The reissue of their most recent album Ibn el Leil has given the band a different way of thinking about how they want to be heard. For one thing, says Fakher, they’re taking the opportunity to “imbue it with another layer of time.” Inspired by an acoustic session recorded with NPR while in the US, and a stint on the Greenpeace Rainbow Warrior, they’re including some stripped-back versions of the original recordings: rearrangements, says Sinno, that “maintain the drama but play with the gravity.” Between tracks there will be snippets from demos: “Very raw,” says Papazian, “us jamming around with ideas in the studio, to give you an insight into the writing process and the life span of a song.”
Most of the lyrics reflect a period of mourning: Sinno was grieving the death of his father when writing — and doing so mostly in nightclubs. With time, that private emotion has shifted to a public communication, with Ibn el Leil addressing a growing culture in Beirut that thrives at night.

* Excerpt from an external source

10.293, -8.993], [-3.971, 4.556, -9.04], [1.888, 3.187, -9.06], [-8.305, 5.806, -7.417], [-0.011, 5.903, -7.272], [-8.349, 11.855, -7.175], [-4.123, 5.996, -7.16], [-6.236, 7.233, -7.344], [-10.388, 7.175, -7.309], [-2.053, 7.296, -7.286], [-2.091, 1.334, -7.252], [-8.311, 4.554, -5.194], [-4.156, 4.554, -5.194], [-8.311, 10.455, -5.194], [0.0, 4.554, -5.194], [-6.233, 8.852, -5.194], [-6.233, 2.951, -5.194], [2.078, 2.951, -5.194], [-2.078, 2.951, -5.194], [-8.311, 5.901, -3.117], [-6.233, 7.249, -3.117], [-4.156, 5.901, -3.117], [-2.078, 7.249, -3.117], [4.156, 5.901, -3.117], [-10.389, 7.249, -3.117], [0.0, 5.901, -3.117], [-2.078, 1.348, -3.117], [-8.311, 4.554, -1.039], [-4.156, 4.554, -1.039], [-8.311, 10.455, -1.039], [0.0, 4.554, -1.039], [-6.233, 8.852, -1.039], [-6.233, 2.951, -1.039], [2.078, 2.951, -1.039], [-2.078, 2.951, -1.039], [-8.311, 5.901, 1.039], [-6.233, 7.249, 1.039], [-4.156, 5.901, 1.039], [-2.078, 7.249, 1.039], [4.156, 5.901, 1.039], [-10.389, 7.249, 1.039], [0.0, 5.901, 1.039], [-2.078, 1.348, 1.039], [-8.311, 4.554, 3.117], [-4.156, 4.554, 3.117], [-8.311, 10.455, 3.117], [0.0, 4.554, 3.117], [-6.233, 8.852, 3.117], [-6.233, 2.951, 3.117], [2.078, 2.951, 3.117], [-2.078, 2.951, 3.117], [-8.311, 5.901, 5.194], [-6.233, 7.249, 5.194], [-4.156, 5.901, 5.194], [-2.078, 7.249, 5.194], [4.156, 5.901, 5.194], [-10.389, 7.249, 5.194], [0.0, 5.901, 5.194], [-2.078, 1.348, 5.194], [-0.001, 4.5, 7.195], [-4.159, 4.518, 7.23], [-8.22, 10.407, 7.214], [-8.4, 4.562, 7.27], [-2.14, 8.929, 7.225], [-10.345, 8.908, 7.208], [-2.094, 2.898, 7.359], [-6.192, 8.65, 7.492], [0.049, 6.024, 9.08], [-8.395, 11.911, 9.126], [-2.126, 7.195, 9.198], [-4.15, 5.749, 9.349], [-8.265, 5.846, 9.374], [-10.382, 7.302, 9.304], [-2.103, 1.464, 9.615], [-6.188, 7.169, 9.761], [-4.611, 10.1, 11.143], [-0.104, 5.106, 11.318], [-7.345, 10.557, 11.218], [-3.48, 3.906, 11.417], [1.548, 2.921, 11.373], [-1.906, 7.656, 11.747], [-8.457, 8.098, 12.573], [-0.258, 1.088, 12.806], [-5.394, 5.662, 12.862], [1.244, 7.051, 12.962], [-5.7, 8.374, 12.902], [-7.97, 5.398, 13.41], [-0.332, 3.892, 13.624], [-8.649, 10.559, 14.307], [-5.406, 3.219, 14.191], [-3.262, 6.213, 14.378], [-10.514, 7.388, 14.376], [-5.979, 10.59, 14.743], [-2.76, 3.401, 14.681], [-0.645, 6.443, 14.797], [-7.862, 7.858, 14.884], [-4.06, 8.976, 15.199], [1.333, 5.016, 15.317], [-0.903, 1.568, 15.219], [-5.921, 6.375, 15.296], [2.865, 5.762, 17.013], [-6.53, 4.26, 16.423], [0.832, 2.842, 16.383], [-4.259, 7.094, 16.826], [-1.935, 7.696, 16.647], [-11.45, 5.754, 16.656], [-4.154, 4.423, 16.621], [-9.219, 9.143, 16.642], [0.858, 7.546, 16.688], [-8.615, 5.976, 16.656], [-1.319, 4.593, 16.692], [-6.371, 8.894, 16.801], [1.159, 4.548, 18.168], [-3.864, 9.28, 18.113], [-0.711, 1.995, 18.076], [-6.077, 5.995, 18.126], [-0.7, 6.411, 18.59], [-5.886, 10.811, 18.662], [-2.778, 3.43, 18.623], [-7.983, 7.754, 18.594], [-8.422, 10.493, 19.214], [-5.376, 3.264, 18.99], [-10.578, 7.696, 18.867], [-3.264, 6.149, 19.109], [1.478, 6.86, 19.985], [-7.965, 5.444, 20.222], [-0.737, 4.051, 20.147], [-5.856, 8.294, 20.038], [1.873, 4.102, 20.577], [-3.3, 8.576, 20.514], [-0.131, 1.296, 20.518], [-5.37, 5.567, 20.586], [-8.712, 8.187, 20.982], [-1.257, 7.028, 21.008], [-6.464, 11.567, 21.06], [-3.478, 3.793, 21.047], [-7.095, 9.486, 22.181], [0.563, 7.668, 22.476], [-8.986, 6.378, 22.679], [-1.872, 4.985, 22.508], [0.513, 5.162, 22.494], [-4.736, 9.501, 22.507], [-1.34, 2.502, 22.522], [-6.638, 6.92, 22.5], [-9.104, 11.363, 22.477], [-5.935, 3.663, 22.469], [-11.052, 8.176, 22.52], [-3.826, 6.756, 22.45]]}, "structure_relaxed_in_r2scan": {"lattice_angstrom": [[4.156, 5.901, 0.0], [-12.467, 5.901, 0.0], [-0.78, 3.976, 38.342]], "species": ["Ru", "Ru", "Ru", "Ru", "Si", "Si", "Si", "Si", "Zr", "Zr", "Zr", "Zr", "Zr", "Zr", "Zr", "Zr", "As", "As", "As", "As", "As", "Al", "Al", "As", "As", "In", "In", "In", "As", "As", "In", "Al", "Al", "Al", "Al", "As", "As", "As", "As", "As", "As", "As", "As", "In", "In", "In", "In", "Al", "As", "Al", "As", "Al", "As", "Al", "As", "As", "As", "As", "As", "In", "In", "In", "In", "Al", "As", "Al", "As", "Al", "As", "Al", "As", "As", "As", "As", "As", "In", "In", "In", "In", "Al", "As", "Al", "As", "Al", "As", "Al", "As", "As", "As", "As", "As", "In", "In", "In", "In", "Al", "Al", "As", "Al", "Al", "As", "As", "As", "As", "As", "In", "In", "In", "In", "As", "As", "As", "Zr", "Zr", "Zr", "Zr", "Zr", "Zr", "Zr", "Zr", "Si", "Si", "Si", "Si", "Ru", "Ru", "Ru", "Ru", "Si", "Si", "Si", "Si", "Ru", "Ru", "Ru", "Ru", "Zr", "Zr", "Zr", "Zr", "Ru", "Ru", "Ru", "Ru", "Si", "Si", "Si", "Si", "Zr", "Zr", "Zr", "Zr", "Zr", "Zr", "Zr", "Zr", "Si", "Si", "Si", "Si", "Ru", "Ru", "Ru", "Ru", "Si", "Si", "Si", "Si", "Ru", "Ru", "Ru", "Ru", "Zr", "Zr", "Zr", "Zr"], "cartesian_positions_angstrom": [[-0.49, 3.176, -14.462], [1.435, 5.77, -14.422], [-5.839, 7.191, -14.345], [-7.745, 4.666, -14.381], [-0.383, 7.481, -14.024], [-9.689, 6.147, -13.91], [-2.546, 4.561, -13.861], [-7.533, 9.076, -13.798], [-8.176, 11.917, -13.433], [-2.961, 7.239, -13.407], [-5.267, 4.345, -13.454], [-10.174, 8.9, -13.271], [-2.479, 2.168, -12.42], [-5.181, 9.611, -12.478], [-0.416, 5.22, -12.229], [-7.724, 6.749, -12.121], [0.032, 2.552, -12.037], [2.198, 5.427, -11.942], [-5.068, 6.733, -11.894], [-10.353, 6.221, -11.555], [-0.981, 8.014, -11.613], [-8.154, 9.704, -11.37], [-3.221, 4.992, -11.325], [-8.185, 4.639, -9.71], [-0.204, 4.644, -9.35], [-6.155, 8.758, -9.48], [-2.057, 2.692, -9.485], [-1.952, 9.02, -9.268], [-8.262, 10.374, -9.05], [-3.958, 4.549, -9.054], [1.924, 3.218, -9.063], [-8.294, 5.819, -7.406], [-0.015, 5.895, -7.274], [-8.335, 11.875, -7.168], [-4.118, 5.991, -7.169], [-6.222, 7.239, -7.327], [-10.372, 7.198, -7.305], [-2.052, 7.308, -7.287], [-2.098, 1.326, -7.238], [-8.311, 4.554, -5.194], [-4.156, 4.554, -5.194], [-8.311, 10.455, -5.194], [0.0, 4.554, -5.194], [-6.233, 8.852, -5.194], [-6.233, 2.951, -5.194], [2.078, 2.951, -5.194], [-2.078, 2.951, -5.194], [-8.311, 5.901, -3.117], [-6.233, 7.249, -3.117], [-4.156, 5.901, -3.117], [-2.078, 7.249, -3.117], [4.156, 5.901, -3.117], [-10.389, 7.249, -3.117], [0.0, 5.901, -3.117], [-2.078, 1.348, -3.117], [-8.311, 4.554, -1.039], [-4.156, 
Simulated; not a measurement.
{"formula": "YCrUO6", "space_group": "P-31c", "property": "Bader charges", "method": {"name": "r²SCAN+U (U = 1 eV on Cr and 1 eV on uranium), with Bader's analysis of the density", "program": "our DFT code", "known_error": "In our tests on over 100 crystals, our DFT code's and VASP's mean charges of an element differed by 0.01 e in the median, and by about 0.3 e at most, in perchlorates, where our DFT code's match a calculation with all the electrons."}, "notes": ["A Bader charge is not an oxidation state: in a salt it's usually smaller, and in an alloy it also counts how the atoms share the space.", "Our own script averages the atoms' charges, and gives any maximum of the density on a bond between two like atoms of a non-metal or metalloid to those atoms.", "The values leave out spin–orbit coupling.", "The remaining notes are on the crystal's structure and ground state.", "In our tests on oxides, the gap in r²SCAN with a U missed measured ones by 0.5 eV on average, and was about as often too wide as too narrow.", "With spin–orbit coupling a gap in r²SCAN+U is usually too narrow, so it needn't be nearer the real one than the gap without.", "r²SCAN+U can choose the wrong magnetic order, or give one to a crystal that really has none."], "caution": "The crystal's structure or ground state is in some doubt; see the notes after the results.", "structure": {"cell": {"a": 5.319, "c": 9.685}, "sites": [["Y", "2b", 0, 0, 0], ["Cr", "2c", "1/3", "2/3", 0.25], ["U", "2d", "2/3", "1/3", 0.25], ["O", "12i", 0.0129, 0.3578, 0.138]], "relaxed_in": "r²SCAN+U (U = 1 eV on Cr and 1 eV on uranium)", "starting_structure": "a calculated one from the Alexandria database"}, "values": {"mean_charges_e": {"Y": 2.33, "Cr": 1.87, "U": 2.99, "O": -1.2}, "mean_basin_volumes_Å3": {"Y": 12.9, "Cr": 7.7, "U": 14.2, "O": 14.0}}, "ground_state": {"method": "r²SCAN+U", "program": "our DFT code", "energy_above_hull_meV_per_atom": 50, "magnetic_order": "antiferromagnetic", "kind_of_order_is_decided_in_this_method": false}, "notes_on_the_results": {"notes": ["The remaining notes are on the crystal's structure and ground state.", "The magnetic order is undecided, since the lowest states are too close to rank with confidence.", "The gap depends on the order: in r²SCAN+U and on the same k-points, another state, with a net moment of 3.0 μB per formula unit, has a gap that is 0.22 eV narrower.", "The ground state's band edges weren't searched for again with spin–orbit coupling, so its gap with that may be too wide."]}, "run_times": {"this_property": ["Our DFT code, r²SCAN+U single point with Bader charges (36 atoms, 96 k-points, spin-polarised): 35 s on 16 vCPUs (AMD EPYC)."]}}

The widespread assumption that arises from talk like that is that Mashrou’ Leila are the voice of the youth who ignited the Arab Spring. This one, too, is wrong: so wrong. “You cannot conflate all these separate political movements into one thing just because they’re Arab, and then take five males — where are women in your representational politics? People that are in prison that are dying because of voicing their political concerns? — and then tell me that we get to speak for them,” says Sinno. He’s wary of anything that smacks of racial profiling, and he sees his political reading as armoury against that. “You need to be able to use that heritage of theory to fight back — or not so much fight back as try and level the playing field, so that someone will potentially understand why it’s problematic for them to call you an oriental, which happens all the time.”

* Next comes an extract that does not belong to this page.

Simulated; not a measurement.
{"material": "amorphous SiO₂/largely crystalline HfO₂ with an oxide layer of Bi, at 3.6×10¹⁴ cations/cm²", "family": "thinner and thicker dipole layers between amorphous silica and largely crystalline hafnia", "design": {"dopant": "Bi", "codopant": null, "share": 50, "cations": 4}, "added_cations_1e14_per_cm2": {"Bi": 3.63}, "method": "Learned potentials made this structure. NEP89 quenched the two films, and PET-MAD relaxed them, and then, with every mass set to 25 u, melted the middle of the stack at 5000 K, held it at 3200 K for 4.5 ps, cooled it to 1400 K in 9 ps and then to 100 K, and relaxed it. r²SCAN at 500 eV (PAW, Γ point, dipole correction) then relaxed it for up to 12 steps, towards 0.12 eV/Å. Atoms tagged 0 stayed where the potentials put them, and those tagged 2 moved as one body. The undoped stacks' and crystalline oxides' values were calculated beforehand in the DFT code, with the same PAW files. A threshold shift is the vacuum step of a blank, which is the same stack with a layer of HfO₂, less this stack's. The blank's layer has as many cations as this one. What HSE06 adds to the blank is taken from a blank with eight. No cell was tested for whether bonds still join the silica to the hafnia.", "check_against_measurements": "At this dose the method failed its check. With La, Al and Y, mean shifts from the blank were 0.165 V off, where predicting no shift gives 0.166, though the three came out in the measured order. From the stack with no layer, which wasn't the check's zero, they were 0.05 V off. The measured values were interpolated or scaled from other doses, and the other elements and quantities are unchecked at this one. No measured shift was compared for Bi.", "limits": "There is no silicon channel, gate metal or fixed charge, and the layer was put at the interface by hand. The potentials have no explicit long-range electrostatics. PET-MAD's energies favour large dipoles more than r²SCAN's do, so it probably exaggerates differences between layers. The slab's free faces can set its gap. The melt's height is fixed by an assumed volume for each oxide, which the added thickness mostly repeats.", "note": "This is one small glass. Its step scatters from glass to glass by 0.6 to 1.2 V, depending on the layer, so only the mean of many is a prediction. A state's shares are as the DFT code divides it among the atoms, and another division would give other shares.", "zero_of_the_shifts": "The blank only adds HfO₂ to HfO₂, which should shift nothing, yet its vacuum step lies 0.21 ± 0.05 V from that of the stack with no layer, for an unknown cause. So the zero of these shifts is unsure by about that much, and those from the blank were mostly more negative than the measured ones.", "threshold_shift_of_all_cells_V": {"mean": -0.483, "standard_error": 0.069, "cells": 128, "mean_from_the_stack_with_no_layer": -0.269}, "r2SCAN": {"vacuum_step_hafnia_less_silica_eV": -1.338, "slab_gap_eV": 3.695, "highest_filled_state_shares": {"O": 0.94, "Si": 0.0, "Hf": 0.05, "Bi": 0.0}, "lowest_empty_state_shares": {"O": 0.47, "Si": 0.04, "Hf": 0.04, "Bi": 0.45}, "threshold_shift_V": -0.261, "largest_force_left_eV_per_angstrom": 0.067, "dopants": {"Bi": {"effective_coordination_number": 3.7, "oxygen_bond_angstrom": 2.205, "share_of_its_oxygens_on_Si": 0.62, "share_of_its_oxygens_on_Hf": 0.46}}, "Si_O_Si_bridges": 41, "oxygens_on_one_Si": 14, "O_O_bonds": 0}, "structure_from_the_learned_potentials": {"cell_angstrom": [10.5, 10.5, 28.0], "elements": "O O Si O O Si O Si Si O O O Si O O O O O O O O O O Si O O O O O Si Si O Si Si O O O O Si O O O O Si Si O Si Si Si O O Si Si O Si O O O Si O O O Si O Si O O Si O O O Si O O Hf O O O Hf O Hf O O O O O O Hf O O Hf O O O O O Hf O Hf O Hf O Hf O Hf Hf O Hf Hf Hf O Hf O O Hf O O Hf O Hf O Hf O O O O O O O O Hf Hf O Hf O O O O Hf O Hf O O O O Bi Bi Bi O O O Bi O O", "tags": "1011100100000111101111000110011001011110001000101000001011010010000110101212212112111221121111211222112222122221212121221122122111121112222112121111111111", "positions_angstrom": [[6.481, 7.132, 11.016], [4.267, 9.809, 8.72], [2.079, 2.491, 10.242], [3.282, 3.59, 14.057], [6.523, 3.267, 13.994], [1.011, 0.326, 6.673], [6.202, 9.382, 6.799], [7.552, 0.235, 12.084], [4.406, 6.244, 7.141], [1.91, 1.123, 5.571], [3.037, 5.492, 7.532], [6.726, 3.792, 5.112], [10.164, 8.204, 6.56], [1.14, 6.55, 10.054], [6.945, 1.365, 11.043], [2.782, 10.366, 12.885], [8.504, 3.566, 11.325], [7.624, 4.59, 7.53], [2.38, 9.459, 10.446], [4.642, 7.863, 15.318], [2.88, 3.026, 11.57], [3.121, 1.389, 9.672], [8.337, 10.475, 7.79], [10.288, 6.881, 9.101], [7.386, 8.302, 8.838], [1.893, 3.797, 9.27], [8.828, 1.033, 12.766], [5.408, 3.419, 7.393], [9.9, 5.67, 8.095], [2.97, 9.091, 11.938], [5.052, 7.046, 11.805], [10.489, 1.35, 7.378], [3.357, 1.663, 6.098], [2.12, 6.392, 11.368], [8.288, 2.269, 6.458], [0.737, 1.745, 10.675], [3.764, 6.263, 11.094], [1.678, 5.174, 12.4], [7.728, 7.993, 10.382], [9.252, 4.658, 5.608], [2.946, 2.609, 7.379], [0.332, 9.541, 5.947], [4.514, 8.58, 11.951], [2.288, 4.052, 7.707], [7.985, 3.82, 6.14], [8.599, 2.178, 9.094], [7.657, 2.671, 10.315], [4.647, 9.438, 7.179], [2.852, 10.383, 9.202], [0.233, 6.815, 5.925], [1.908, 10.267, 7.897], [6.268, 4.406, 8.383], [8.918, 1.454, 7.696], [4.84, 5.424, 5.776], [2.167, 3.654, 12.888], [10.433, 8.205, 8.174], [2.031, 7.763, 12.301], [6.458, 3.661, 9.782], [7.622, 9.087, 7.453], [9.12, 7.139, 10.244], [4.16, 0.255, 6.326], [5.475, 5.844, 8.35], [0.608, 9.296, 15.624], [4.175, 7.852, 6.932], [10.364, 5.351, 6.563], [8.543, 8.26, 6.4], [1.026, 4.237, 6.706], [5.676, 6.703, 14.846], [5.358, 6.374, 13.272], [4.233, 2.712, 5.182], [7.967, 9.362, 11.27], [5.255, 3.833, 5.797], [10.241, 8.076, 14.942], [6.601, 0.877, 22.828], [6.353, 9.658, 15.223], [6.604, 4.376, 22.838], [1.35, 0.875, 22.829], [2.069, 8.515, 15.83], [2.645, 9.617, 22.46], [5.666, 2.835, 17.041], [6.858, 6.048, 18.786], [9.371, 2.624, 21.069], [5.369, 1.18, 19.116], [0.31, 2.406, 17.069], [8.481, 5.249, 15.247], [9.042, 7.876, 22.881], [6.649, 6.123, 20.876], [7.157, 3.86, 15.855], [5.392, 4.405, 19.184], [6.646, 9.626, 20.871], [1.28, 6.143, 18.699], [7.597, 4.346, 17.912], [0.145, 7.822, 19.285], [5.268, 7.124, 18.434], [6.65, 2.633, 20.874], [0.847, 2.724, 13.27], [1.297, 2.783, 18.669], [1.398, 6.121, 20.876], [2.648, 2.62, 22.462], [6.602, 7.878, 22.83], [6.841, 2.578, 18.8], [8.468, 2.39, 15.553], [7.897, 9.623, 22.455], [4.118, 9.619, 21.069], [10.484, 0.874, 21.355], [7.898, 2.622, 22.459], [3.002, 10.119, 17.808], [7.898, 6.123, 22.461], [2.646, 6.118, 22.464], [10.483, 7.873, 21.355], [3.791, 7.87, 22.886], [4.466, 0.953, 17.326], [3.796, 4.369, 22.888], [7.081, 7.589, 15.003], [5.232, 7.871, 21.358], [0.315, 6.264, 16.823], [4.12, 6.121, 21.076], [9.416, 1.04, 16.663], [1.35, 7.87, 22.831], [10.487, 4.374, 21.359], [4.974, 0.857, 15.296], [1.284, 9.482, 18.795], [9.042, 0.871, 22.88], [9.369, 9.625, 21.063], [5.636, 5.402, 15.852], [3.79, 0.865, 22.882], [1.4, 2.63, 20.875], [3.127, 2.543, 17.534], [0.149, 4.414, 19.239], [0.611, 0.88, 19.261], [3.954, 8.192, 17.289], [5.237, 4.373, 21.363], [3.083, 6.056, 16.835], [4.092, 4.357, 17.586], [2.568, 7.796, 18.734], [4.123, 2.623, 21.075], [1.396, 9.622, 20.872], [9.046, 4.372, 22.882], [5.232, 0.871, 21.356], [8.26, 1.43, 18.233], [8.896, 6.978, 16.036], [1.353, 4.373, 22.837], [0.059, 9.653, 17.14], [9.37, 6.124, 21.072], [5.424, 9.616, 17.079], [0.649, 0.586, 12.559], [1.726, 6.477, 15.227], [4.864, 2.029, 13.488], [2.619, 4.554, 18.877], [0.404, 0.215, 14.913], [8.054, 10.108, 15.882], [8.953, 3.192, 13.328], [8.134, 7.131, 17.811], [6.499, 10.394, 13.265]]}, "structure_after_r2SCAN": {"cell_angstrom": [10.5, 10.5, 28.0], "elements": "O O Si O O Si O Si Si O O O Si O O O O O O O O O O Si O O O O O Si Si O Si Si O O O O Si O O O O Si Si O Si Si Si O O Si Si O Si O O O Si O O O Si O Si O O Si O O O Si O O Hf O O O Hf O Hf O O O O O O Hf O O Hf O O O O O Hf O Hf O Hf O Hf O Hf Hf O Hf Hf Hf O Hf O O Hf O O Hf O Hf O Hf O O O O O O O O Hf Hf O Hf O O O O Hf O Hf O O O O Bi Bi Bi O O O Bi O O", "tags": "1011100100000111101111000110011001011110001000101000001011010010000110101212212112111221121111211222112222122221212121221122122111121112222112121111111111", "positions_angstrom": [[6.445, 7.121, 10.996], [4.267, 9.809, 8.72], [2.041, 2.49, 10.188], [3.06, 3.618, 14.006], [6.206, 3.539, 13.768], [1.011, 0.326, 6.673], [6.202, 9.382, 6.799], [7.419, 0.252, 12.027], [4.406, 6.244, 7.141], [1.91, 1.123, 5.571], [3.037, 5.492, 7.532], [6.726, 3.792, 5.112], [10.164, 8.204, 6.56], [1.142, 6.569, 9.991], [6.895, 1.364, 10.937], [2.638, 10.416, 12.754], [8.504, 3.496, 11.395], [7.624, 4.59, 7.53], [2.309, 9.439, 10.368], [4.334, 8.23, 15.054], [2.765, 3.057, 11.538], [3.127, 1.392, 9.682], [8.337, 10.475, 7.79], [10.288, 6.881, 9.101], [7.386, 8.302, 8.838], [1.886, 3.816, 9.255], [8.703, 0.995, 12.744], [5.408, 3.419, 7.393], [9.9, 5.67, 8.095], [2.907, 9.127, 11.864], [4.973, 7.092, 11.696], [10.489, 1.35, 7.378], [3.357, 1.663, 6.098], [2.101, 6.413, 11.294], [8.288, 2.269, 6.458], [0.684, 1.739, 10.516], [3.716, 6.293, 10.96], [1.592, 5.225, 12.308], [7.704, 7.986, 10.381], [9.252, 4.658, 5.608], [2.946, 2.609, 7.379], [0.332, 9.541, 5.947], [4.455, 8.638, 11.81], [2.288, 4.052, 7.707], [7.985, 3.82, 6.14], [8.599, 2.178, 9.094], [7.664, 2.68, 10.315], [4.647, 9.438, 7.179], [2.852, 10.392, 9.186], [0.233, 6.815, 5.925], [1.908, 10.267, 7.897], [6.268, 4.406, 8.383], [8.918, 1.454, 7.696], [4.84, 5.424, 5.776], [1.973, 3.687, 12.814], [10.433, 8.205, 8.174], [2.008, 7.771, 12.252], [6.489, 3.703, 9.794], [7.622, 9.087, 7.453], [9.116, 7.153, 10.252], [4.16, 0.255, 6.326], [5.475, 5.844, 8.35], [0.232, 9.581, 15.254], [4.175, 7.852, 6.932], [10.364, 5.351, 6.563], [8.543, 8.26, 6.4], [1.026, 4.237, 6.706], [5.344, 7.013, 14.701], [5.091, 6.45, 13.196], [4.233, 2.712, 5.182], [7.879, 9.356, 11.278], [5.255, 3.833, 5.797], [9.786, 8.41, 14.597], [5.899, 1.245, 22.454], [5.961, 9.923, 15.106], [5.902, 4.744, 22.464], [0.648, 1.243, 22.454], [1.649, 8.73, 15.471], [1.944, 9.985, 22.085], [5.066, 3.16, 16.69], [6.192, 6.38, 18.387], [8.67, 2.993, 20.695], [4.666, 1.535, 18.782], [-0.304, 2.756, 16.684], [8.103, 5.502, 15.009], [8.341, 8.245, 22.506], [5.948, 6.491, 20.502], [6.735, 4.149, 15.606], [4.694, 4.78, 18.786], [5.944, 9.995, 20.497], [0.543, 6.481, 18.4], [7.042, 4.602, 17.718], [-0.513, 8.221, 18.909], [4.655, 7.612, 18.295], [5.948, 3.001, 20.5], [0.634, 2.783, 13.056], [0.671, 3.153, 18.272], [0.696, 6.489, 20.502], [1.946, 2.989, 22.088], [5.9, 8.246, 22.455], [6.185, 2.904, 18.487], [7.826, 2.521, 15.633], [7.196, 9.991, 22.08], [3.416, 9.987, 20.695], [9.782, 1.243, 20.98], [7.197, 2.991, 22.084], [2.437, 10.405, 17.455], [7.196, 6.492, 22.087], [1.945, 6.486, 22.09], [9.781, 8.242, 20.981], [3.09, 8.239, 22.512], [3.879, 1.269, 16.965], [3.094, 4.737, 22.514], [6.737, 7.903, 14.716], [4.53, 8.239, 20.984], [-0.157, 6.572, 16.474], [3.419, 6.489, 20.701], [8.832, 1.253, 16.839], [0.648, 8.238, 22.457], [9.785, 4.742, 20.985], [4.641, 1.101, 15.025], [0.745, 9.789, 18.449], [8.341, 1.239, 22.506], [8.668, 9.993, 20.689], [5.352, 5.84, 15.86], [3.089, 1.234, 22.508], [0.699, 2.999, 20.501], [2.496, 2.815, 17.21], [-0.528, 4.751, 18.877], [-0.151, 1.202, 18.785], [3.418, 8.509, 16.966], [4.535, 4.741, 20.988], [2.779, 6.348, 16.25], [3.493, 4.622, 17.144], [1.913, 8.047, 18.284], [3.421, 2.991, 20.701], [0.694, 9.99, 20.498], [8.344, 4.74, 22.508], [4.53, 1.239, 20.982], [7.612, 1.639, 18.303], [8.467, 7.273, 15.737], [0.652, 4.742, 22.463], [-0.349, 9.98, 16.736], [8.669, 6.492, 20.698], [4.885, 9.948, 16.867], [0.482, 0.468, 12.295], [1.25, 6.733, 14.844], [4.678, 2.209, 13.212], [1.919, 4.949, 18.324], [0.336, 0.454, 14.478], [7.652, 10.32, 15.873], [8.892, 3.094, 13.4], [7.573, 7.378, 17.465], [6.281, 10.54, 13.144]]}, "run_times": ["melt and quench of 2 cells with the learned potential PET-MAD, 64 runs (154 atoms): 1,754 to 5,091 s each on 4 vCPUs (AMD EPYC, Intel Xeon).", "r²SCAN relaxation, 128 runs (154 atoms): 95 to 1,143 s each on 16 vCPUs (AMD EPYC, Intel Xeon).", "HSE06 single point, 4 runs (154 atoms): 344 to 1,081 s each on 16 vCPUs (AMD EPYC, Intel Xeon)."]}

In this quest to complicate, one thing about Mashrou’ Leila remains blessedly simple. On stage, they are a great live band: lithe, alluring, and just the right side of belligerent. Unsurprisingly, their authority-baiting discourse both in interview and lyrics has begun to provoke a reaction: “actual restrictions,” says Fakher, “like us not being able to perform in certain places in the Arab world.” But this is one assumption that’s safe to hold on to: that a band this great on stage are destined for stardom, no matter what pile their CD is slipped on to.